Hammer or Hands?

One of my goals in 2024 is to start blogging again.  Admittedly, I stopped blogging a few years ago because of the proliferation of content around VC and startups. Also, blogs felt like an antiquated way to engage with founders vs. threads on Twitter/X.  But I feel like these platforms are way too ephemeral, so I’m going to try to post at least semi-regularly and see where things go.

So, I’ll kick off with perhaps a contrarian take on the VC market. I think a big question facing early-stage investors is: are you a hammer? Or are you a pair of hands?

In the prior era of early-stage investing, pre-seeds and seeds “fit” into neat buckets slotted in ahead of the neat buckets of series A’s and B’s. But as the market has grown and gotten more efficient, everything has gotten much more blurry.  So “pre-seeds” can look like $1M on $8M post for certain profiles of founders and companies.
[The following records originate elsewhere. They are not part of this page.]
compound  space group  method  result
AgClO4·H2O  Pbca  r2SCAN+rVV10  electric field gradient Vzz at Ag -7.93 ×10²¹ V/m²; EFG asymmetry parameter η at the Ag site 0.30; electric field gradient Vzz at Cl -0.49 ×10²¹ V/m²; EFG asymmetry parameter η at the Cl site 0.91; size of the Cl NMR quadrupolar coupling CQ 0.971 MHz; highest zero-field quadrupole resonance frequency of the Cl nuclei 0.549 MHz
AlCrWO6  P-31c  r2SCAN+U  largest magnetic moment from the spin density integrated over an atomic sphere 2.48 Bohr magnetons; stabilization energy of the best altermagnetic state over the best competing magnetic state -0.2 meV per magnetic atom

DFT results

## zinc blende aluminum phosphide, Y_Al
r2SCAN results
remark: this charge state isn't settled
d_NN(Y–P) at q = +1: 2.63 Å
off-center distance of the Y dopant, charge state +1: 0.53 Å

## zinc blende indium phosphide (F-43m, cubic), Y_In
DD-RSH-CAM results
d_NN(Y–P) at q = 0: 2.63 Å
off-center distance of the Y dopant, charge state 0: 0.13 Å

First-principles data

BiMg₅Y₆ [Immm, orthorhombic] by r²SCAN -> unscreened plasma energy of free electrons 2.60 eV, least unscreened plasma energy over polarisations 2.13 eV, lowest plasmon 11.83 eV, plasmonic quality −ε1/ε2 at 633 nm 0.18, sunlight absorbed by an opaque piece 44 %, daylight through a 10 nm film 26 %
CuBaPo₂O₇ [Ama2, orthorhombic] by HSE -> calculated band gap 1.67 eV
SrNiRuGa2 [I-4m2] by r²SCAN -> absorption of a small sphere in water (400 to 700 nm) 20 μm²/μm³, absorption of a small sphere in water (700 to 1350 nm) 5.1 μm²/μm³
TlAsS₂O₈ [R-3, rhombohedral] by r²SCAN -> formation energy -1.27 eV per atom
LaNb3O9 [C2] by r²SCAN -> mean Bader basin volume (La) 17.1 Å³, mean Bader basin volume (Nb) 9.1 Å³, mean Bader basin volume (O) 14.9 Å³
C6H4Cl2 [P21/c] by r2SCAN+rVV10 -> formation energy -0.08 eV per atom
NiPa4O10 [P-1] by r2SCAN+U -> states at Fermi level with spin-orbit coupling 0.85 per eV per atom
AuCuTi₄ [P4/mmm, tetragonal] by r²SCAN -> resistivity times mean free path along worst axis 36.7 ×10⁻¹⁶ Ω m²
Ce3Pt3InSn2 [Amm2] by r²SCAN -> mean Bader charge (Ce) 1.50 e, mean Bader charge (Pt) -1.56 e, mean Bader charge (In) 0.15 e, mean Bader charge (Sn) 0.02 e
PuTl₂Li₂S₄ [C2/m, monoclinic] by r²SCAN -> hole mass (at 25° from [101]) 0.65 m_e, hole mass (along b) 1.3 m_e, hole mass (at 14° from [10−1]) 3.4 m_e
SnSc₂Y [Cmcm, orthorhombic] by r²SCAN -> magnetic moment 0.00 μB per atom
AuIrS₂O₈ [C2/m, monoclinic] by r²SCAN -> hole mass (along b) 1.0 m_e, hole mass (at 4° from the normal to the ab plane) 2.9 m_e, hole mass (at 4° from a) 16 m_e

{"compound": "iron(III) phosphate", "space_group": "C2", "observed": "FePO4 (P3121): volume 13.66 Å³/atom (293 K, diffraction)", "method": "r2SCAN meta-GGA", "average volume per atom [Å³ per atom]": 18.5}
{"compound": "CoDy₂BaO₅", "space_group": "Immm", "method": "DFT (PBE)", "formation energy from the elements [eV per atom]": -2.71}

Or they look like $10M on an uncapped note for a different profile. Likewise, institutional seeds are all over the map both in terms of round profiles, valuations, and the players involved.

Founders also don’t follow a prescribed fundraising progression. Some raise a pre-seed followed by a seed, followed by an A. Some go pre-seed straight to A. Many raise a large seed at inception. Some do YC, then a bunch of SAFEs, then an A. This feels sort of like a mess, and during the market slowdown over the last two years, I think folks hoped that things would get “back to normal”. But I think that’s a fallacy. We are living in a new normal and it’s exactly what you would expect as the market matures.
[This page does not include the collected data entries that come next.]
With r2SCAN meta-GGA, we obtain for Co2ZrAl (Fm-3m) a mean on-site force constant Φii of Co of 135 N/m, a mean on-site force constant Φii of Zr of 234 N/m and a mean on-site force constant Φii of Al of 135 N/m.

With r²SCAN+rVV10, we obtain for CuK2P (Cmcm, no. 63) a mean on-site force constant Φii of K of 32 N/m, a mean on-site force constant Φii of Cu of 93 N/m and a mean on-site force constant Φii of P of 114 N/m.

With r2SCAN meta-GGA, we obtain for CeB2C (R-3m, no. 166) a mean on-site force constant Φii of Ce of 176 N/m, a mean on-site force constant Φii of B of 276 N/m and a mean on-site force constant Φii of C of 370 N/m.

With r²SCAN+U, we obtain for Mn3NdBa4O12 (R-3m, no. 166) a mean on-site force constant Φii of Ba of 69 N/m, a mean on-site force constant Φii of Nd of 208 N/m, a mean on-site force constant Φii of Mn of 398 N/m and a mean on-site force constant Φii of O of 157 N/m.

With r2SCAN meta-GGA, we obtain for Ni3K2S4 (Fddd, no. 70) a mean on-site force constant Φii of K of 24 N/m, a mean on-site force constant Φii of Ni of 187 N/m and a mean on-site force constant Φii of S of 145 N/m.

With r2SCAN meta-GGA, we obtain for TiSr2O3F2 (P4/nmm, no. 129) a mean on-site force constant Φii of Sr of 131 N/m, a mean on-site force constant Φii of Ti of 461 N/m, a mean on-site force constant Φii of O of 200 N/m and a mean on-site force constant Φii of F of 75 N/m.

Calculations on PdBaO2 (Cmcm, no. 63) with r2SCAN meta-GGA yield a mean on-site force constant Φii of Ba of 103 N/m, a mean on-site force constant Φii of Pd of 325 N/m and a mean on-site force constant Φii of O of 166 N/m.

With r2SCAN meta-GGA, we obtain for EuSeO3Cl (Pnma, no. 62) a mean on-site force constant Φii of Eu of 185 N/m, a mean on-site force constant Φii of Se of 523 N/m, a mean on-site force constant Φii of Cl of 47 N/m and a mean on-site force constant Φii of O of 216 N/m.

Calculations on Fe6MnGe6 (P6/mmm, no. 191) with r2SCAN meta-GGA yield a mean on-site force constant Φii of Mn of 36 N/m, a mean on-site force constant Φii of Fe of 169 N/m and a mean on-site force constant Φii of Ge of 130 N/m.

With r2SCAN meta-GGA, we obtain for CuCaP2O7 (P21/c, no. 14) a mean on-site force constant Φii of Ca of 93 N/m, a mean on-site force constant Φii of Cu of 201 N/m, a mean on-site force constant Φii of P of 1009 N/m and a mean on-site force constant Φii of O of 360 N/m.

Calculations on KHg(CN)2Cl·H2O (Pnma, no. 62) with r²SCAN+rVV10 yield a mean on-site force constant Φii of K of 38 N/m, a mean on-site force constant Φii of Hg of 176 N/m, a mean on-site force constant Φii of C of 732 N/m, a mean on-site force constant Φii of O of 569 N/m, a mean on-site force constant Φii of N of 635 N/m and a mean on-site force constant Φii of H of 282 N/m.

Calculations on CdHg2MgSe4 (I-42m, no. 121) with r²SCAN+rVV10 yield a mean on-site force constant Φii of Mg of 96 N/m, a mean on-site force constant Φii of Hg of 68 N/m, a mean on-site force constant Φii of Cd of 88 N/m and a mean on-site force constant Φii of Se of 113 N/m.

With r²SCAN+U, we obtain for Fe4Sr4O11 (Cmmm, no. 65) a mean on-site force constant Φii of Sr of 109 N/m, a mean on-site force constant Φii of Fe of 315 N/m and a mean on-site force constant Φii of O of 156 N/m.

With r2SCAN meta-GGA, we obtain for Ag2SiSe3 (P21/c, no. 14) a mean on-site force constant Φii of Ag of 41 N/m, a mean on-site force constant Φii of Si of 234 N/m and a mean on-site force constant Φii of Se of 126 N/m.

Calculations on RbIO2F2 (Pca21) with r2SCAN meta-GGA yield a mean on-site force constant Φii of Rb of 34 N/m, a mean on-site force constant Φii of I of 644 N/m, a mean on-site force constant Φii of O of 234 N/m and a mean on-site force constant Φii of F of 85 N/m.

Calculations on ZnMg2F6 (P-3m1, no. 164) with r2SCAN meta-GGA yield a mean on-site force constant Φii of Mg of 205 N/m, a mean on-site force constant Φii of Zn of 166 N/m and a mean on-site force constant Φii of F of 122 N/m.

Calculated properties

amorphous SiO2 with 4.1 OH/nm², TiCl4 adsorbed on a full inhibitor layer of acetic acid (bound by AcOH + OH* → C2H3O2* + H2O; 3.4 per nm²), less one molecule per cell,, 10 Pa gas pressure, 1.45 nm² cell | transition-state theory on rev-vdW-DF2//r2SCAN+rVV10 (remark: not checked against measurements; one patch of a glass that a learned potential made; the slab has a lower form; with estimated vibrations) | log10 θeq of the intact molecule at 250 °C, neglecting reactions: -6.1
bare W(110) surface, HfCl4 adsorbed on a full inhibitor layer of pentanenitrile (bound by BuCN → C5H8N* + ½ H2; 2.7 per nm²), less one molecule per cell,, 10 Pa gas pressure, 1.48 nm² cell | transition-state theory on r2SCAN+rVV10 (remark: not checked against measurements; with estimated vibrations) | log10 θeq of the intact molecule at 250 °C, neglecting reactions: 0.0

First-principles data

At the r2SCAN+rVV10 level, Mg(SCN)2·4H2O (P21/c) shows an abs(C$_Q$) for S of 36.1 MHz and a highest nuclear quadrupole resonance frequency of sulfur of 18.1 MHz. At the r2SCAN+rVV10 level, BiK$_3$La$_2$Te$_6$ (C2/m, no. 12) shows an abs(C$_Q$) for Bi of 81.6 MHz and a highest nuclear quadrupole resonance frequency of bismuth of 13.6 MHz.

This is why I disagree with the notion that investors are just moving upstream. Pre-seeds are not the new seeds. Seeds are not the new series A. Everyone is just a different flavor of early-stage investor deciding how they will slice up the universe of early-stage opportunities. Some folks will continue to define stages in narrow terms. But I think the result is that they will fail to capture a larger and larger portion of the early-stage market. The distribution of rounds will cease to cluster neatly into the old buckets.  Other investors will choose to invest more flexibly into the early-stage market. They will be able to enjoy a larger breadth of opportunities, but will lose some of the simplicity that comes with having a very narrow strike zone.
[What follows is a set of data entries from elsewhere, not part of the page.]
Simulation summary

A neutral Al-on-Co antisite in B2 CoAl in Pm-3m (32-atom cell, Co-rich) was studied in SevenNet-0 (machine-learned potential), where its energy of formation equals 2.52 eV.
The point defect V_Sc (q = 0) (site 2 of 3) in Ga1 N6 Sc5 in P6̄m2 (36-atom simulation cell, with respect to the elemental phases) was studied in PET-OMat-S (machine-learned potential), where its energy of formation equals 9.37 eV.
Within DFT (PBE), the point defect Teᵢ (q = 0) in Cr1 Te4 W1 in P6̄m2 (24-atom simulation cell, with respect to the elemental phases) (remark: doubtful: it includes the strain energy of another functional's geometry) is found to have an energy of formation of 2.62 eV.
Within rSCAN, the point defect V_N (q = 0) in magnesium germanium nitride in R3̄m (28-atom simulation cell, with respect to the elemental phases) (remark: doubtful: it includes the strain energy of another functional's geometry) is found to have an energy of formation of 4.04 eV.
The point defect V_Cd (q = 0) in Ag3 Cd1 in P6₃/mmc (24-atom supercell, Ag-rich conditions) was studied in DFT (PBEsol), where its energy of formation equals 0.95 eV.
The point defect Cᵢ (q = 0) in C2 Zr3 in R3̄c (30-atom supercell, C-rich conditions) was studied in DFT-LDA (remark: doubtful: it includes the strain energy of another functional's geometry), where its energy of formation equals -1.75 eV.
Within PET-OMat-S (machine-learned potential), a neutral As vacancy (site 7 of 7) in Ga3Al4As7 in Cm (42-atom cell, from the pure elements) is found to have an energy of formation of 3.70 eV.
Within rev-vdW-DF2, a neutral Se vacancy (site 1 of 3) in NbWSe3Te in P3m1 (24-atom cell, from the pure elements) is found to have an energy of formation of 2.52 eV.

Calculated properties

Q: What does r²SCAN+rVV10 give for PtRhS4 in C2/m?
A: The mean interband ε″ (800–2500 nm) is 15.

Q: What does r²SCAN give for intermetallic ScZr2Pd2 in P4/mbm?
A: The shear modulus G is 34.8 GPa, the Young modulus is 95.6 GPa, the lateral contraction ratio ν is 0.37, the ρ is 7.38 g cm⁻³, the K is 126 GPa and the elastic anisotropy index Aᵁ is 0.67.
{"compound": "vanadium platinum antimonide (VPt₆Sb)", "space_group": "#123", "method": "DFT (r2SCAN)", "shear elastic modulus [GPa]": 58.5, "tensile modulus [GPa]": 161, "Poisson's ratio ν": 0.38, "density [g/cm^3]": 17.7, "bulk modulus of elasticity [GPa]": 218, "universal anisotropy index A^U": 0.19}
{"compound": "cesium magnesium hydride (Cs₂MgH₄)", "space_group": "#139", "method": "DFT (r2SCAN)", "B/G": 1.42, "speed of sound (longitudinal) [km/s]": 3.05, "shear-wave speed cs [km/s]": 1.84, "Debye-averaged speed of sound [km/s]": 2.03, "θ_Debye [K]": 225, "glass limit of κ_lat [W/m-K]": 0.52}
{"compound": "rubidium lanthanum neptunium telluride (Rb₃La₂NpTe₆)", "space_group": "#12", "method": "r2SCAN+rVV10", "opposite-spin valence band edge below the VBM [eV]": 0.67, "opposite-spin conduction band edge above the CBM [eV]": 0.13}
{"compound": "Cs2ZrO3", "space_group": "Cmcm", "method": "r2SCAN+SOC", "valence-band spin splitting [meV]": 0.00, "coefficient α of the SOC-induced valence-band spin splitting [eV Å]": 0.00, "conduction-electron spin splitting [meV]": 0.00, "k-linear conduction-band spin-splitting coefficient [eV Å]": 0.00}
{"compound": "intermetallic Pt₂Ga₅", "space_group": "#15", "method": "DFT (r2SCAN)", "Pt 5d partial density of states at the Fermi level per eV per Pt atom": 0.12, "Ga 4s partial density of states at the Fermi level per eV per Ga atom": 0.037, "Ga 4p partial density of states at the Fermi level per eV per Ga atom": 0.16}
{"compound": "intermetallic Ba₂IrZn", "space_group": "#38", "method": "DFT (r2SCAN)", "average partial charge on barium by Bader partitioning [e]": 1.09, "average partial charge on iridium by Bader partitioning [e]": -1.71, "average partial charge on zinc by Bader partitioning [e]": -0.47}
{"compound": "titanium vanadium nitride (TiVN₂)", "space_group": "#123", "method": "DFT (r2SCAN)", "number of 3d electrons per titanium atom in filled states": 2.4, "mean energy of the filled titanium 3d states measured from the Fermi level [eV]": -4.45, "number of 3d electrons per vanadium atom in filled states": 3.5, "mean energy of the filled vanadium 3d states measured from the Fermi level [eV]": -3.10, "number of 2p electrons per nitrogen atom in filled states": 4.2, "mean energy of the filled nitrogen 2p states measured from the Fermi level [eV]": -5.50}
{"compound": "In₂ZnTe₂S₂", "space_group": "#5", "method": "r2SCAN+rVV10 shifted to the HSE06 gap", "calculated E_onset − Eg [eV]": 0.37, "optical absorption edge at 10 μm⁻¹ (direct transitions only) [eV]": 2.71, "direct contribution to the absorption coefficient at 589 nm [per μm]": 2.2, "photovoltaic efficiency limit of a 0.5 μm film from direct optical transitions [%]": 23.4}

Again, I think the question facing early-stage investors is: Are you going to be a hammer in search of nails? Or are you going to be a pair of hands that are looking for something to shape with a broader set of tools?

Arguably, the greatest hammer in early-stage investing is YC. I know others like Pear are doing a great job too.  It makes sense for someone with a “hammer” strategy to have a standard deal and streamline their process to hit a lot of nails. The other model is much more bespoke and embraces the diverse set of opportunities that arise in a more mature market. From the outside looking in, I think part of what Hunter and Satya have done transitioning Homebrew from a fund to a family office has been to allow them to put down their hammer and start working with their hands.

I think it’s hard to say that there is an obvious right or wrong way to approach this. But I don’t think anyone should wait around for the markets to become neatly bucketed again. That ship has sailed.

The good news is that the diversity of funding paths is a positive for founders.  It offers more choices, more efficient pricing, and over time, a broader set of investors willing to accept different profiles of risk. As the early-stage markets emerge from a couple tepid years, I think this will prove to be a pretty promising environment to build.